What is Automotive Paint Correction? Process Explained

Automotive paint correction is the process of removing defects in your vehicle’s clear coat – like scratches and swirl marks – by leveling its surface with various tools and techniques.

In simpler terms, paint correction is super-polishing your vehicle by grinding down the clear coat to remove imperfections. The clear coat of your vehicle is a clear layer of surface paint that protects the color layers underneath.

Both do-it-yourselfers and professionals can perform automotive paint correction, but the process takes time and effort. To get the best results, it is recommended to seek a professional.

They often use equipment like clay bars, polisher, and other top-quality products that may be very expensive or hard to find for the average DIY-er. If you do choose to attempt paint correction yourself, you will need supplies like a buffer, car washing materials, and even a wet sander.

Why Would Paint Correction Be Needed?

#### Task requirements
Answer these questions from the article on automotive paint correction.
1. What does the clear coat of a vehicle protect?
2. Who is it recommended to seek for the best results?
3. Which supplies does the article say you will need if you attempt paint correction yourself?

#### Supplied material
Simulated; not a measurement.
{"title": "β-hydride elimination, on α-cristobalite SiO₂(101) with 4.9 single silanols per nm²: first Hf(NEt₂)₄ binds at O–H and loses NEt₂ as HNEt₂; and in this step the grafted group's NEt₂ gives a hydrogen to the central atom and leaves", "sort": "β-hydride elimination", "process": "Steps of this sort occur in a precursor's thermal decomposition, as in chemical vapour deposition. These molecules and this surface are one of many combinations that were calculated for comparison, and need not be a working process.", "equation": "O–Hf(NEt₂)₃* → O–HfH(NEt₂)₂* + EtN=CHMe", "notation": "A star marks what is bound to the surface. The atoms before a grafted atom count the surface's hydrogens that its ligands have taken, and it may be bonded to more. NEt₂ is diethylamido.", "surface": "α-cristobalite SiO₂(101) with 4.9 single silanols per nm², carrying the product of O–H* + Hf(NEt₂)₄ → O–Hf(NEt₂)₃* + HNEt₂. Its Hf atom is bonded to one O and one OH of the face's own", "molecules": ["Hf(NEt₂)₄, tetrakis(diethylamido)hafnium"], "series": [{"series": "on α-cristobalite SiO₂(101) with 4.9 single silanols per nm²: first M(NEt₂)₄ binds at O–H and loses NEt₂ as HNEt₂; and in this step the grafted group's NEt₂ gives a hydrogen to the central atom and leaves", "what_changes": "the central atom M", "here": "Hf"}, {"series": "on α-cristobalite SiO₂(101) with 4.9 single silanols per nm²: first HfL₄ binds at O–H and loses L as HL; and in this step the grafted group's L gives a hydrogen to the central atom and leaves", "what_changes": "the ligand L", "here": "NEt₂"}], "method": {"slab": "The slab was cut from the bulk crystal, with two sheets of tetrahedra. Its lowest layers are held at the bulk's places, and their cut bonds are capped with H. Its top was annealed with the learned potential PET-MAD-S 1.6, and r²SCAN+rVV10 then chose among several forms. The cell has r²SCAN+rVV10's own lattice constants. For this record DFT relaxed all but the 40 held atoms of the slab's 157 (HfSi₃₂C₁₂H₄₅N₃O₆₄), in a periodic cell of 12.86 by 12.86 Å at 99° (1.63 nm²) that is 27.5 Å high.", "dft": "Plane-wave PAW DFT in our DFT code, with a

#### Written answer
1. The color layers underneath.
2. A professional.
3. Supplies like a buffer, car washing materials, and even a wet sander.